The fear of being seen as chicken has trade implications.

- Timothy L. O'Brien

This Taco gives Trump indigestion, so watch out

Mr Donald Trump relished his favourite versions of tacos during his first presidential term.

"The best taco bowls are made in Trump Tower Grill," he tweeted in early 2016, sharing a photo of himself chowing down on a large serving at his desk. "I love Hispanics!"

These days, tacos are not President Trump's thing. More precisely, the version cooked up by a Financial Times columnist, Mr Robert Armstrong, is not his thing.

Mr Armstrong, noting that Mr Trump has repeatedly backed away from some of his fiercest tariff threats, dubbed this phenomenon "Taco" — Trump Always Chickens Out. Taco-savvy traders were making money embracing that reality, Mr Armstrong observed.

It is not a reality Mr Trump is ready to embrace himself, though.

"That's a nasty question," he told a reporter who asked about the Taco moniker at a White House press briefing last week. "Don't ever say what you said. That's a nasty question... To me, that's the nastiest question."

Mr Trump, who fashions himself a brilliant dealmaker and strategist despite ample evidence to the contrary, is, of course, always going to bristle at the notion that he is a chicken — and a predictable one at that.

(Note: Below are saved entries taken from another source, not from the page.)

| Formula | Symmetry | System | Theory | Remark | Result |
|---|---|---|---|---|---|
| Al2HfPt4Sc | P-6m2, No. 187 | Hf-site Zr (Zr_Hf), 1 in 4 | SOGGA | - | DOS near EF (about ±0.4 eV) 0.489 states/eV per atom |
| Al2Co2Ti | I4/mmm, No. 139 | Ti-site Hf (Hf_Ti), 1 in 5 | WC | doubtful: the average over energy may be far from the value at the Fermi level itself, and can even change the other way | DOS near EF (about ±0.4 eV) 0.937 states/eV per atom; spin polarization near EF -30.89 % |
| MgZrRh | P4/nmm | (100) surface, 13.0 Å film | r2SCAN-L | doubtful: it includes the strain energy of another functional's geometry | surface energy per unit area 1.78 J/m^2 |
| CGaNb3 | Cmcm, No. 63 | neutral Nb vacancy defect (Vac_Nb) (15-fold site), 30-atom cell | hybrid DFT (HSE06) | - | DOS near EF (about ±0.4 eV) 0.383 states/eV per atom |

He also routinely peddles himself as an infallible winner, so the nastiest question is also one that speculates about whether he is mired in a losing streak. His tariff policy, unleashed on allies and competitors alike, has been rolled out on a see-saw and riddled with economically damaging ineptitude.

Mr Trump will never acknowledge any of that, which is to be expected. But it also may be wise to consider this Taco-fuelled moment as something other than a light-hearted interlude in an otherwise tragicomic policy miasma.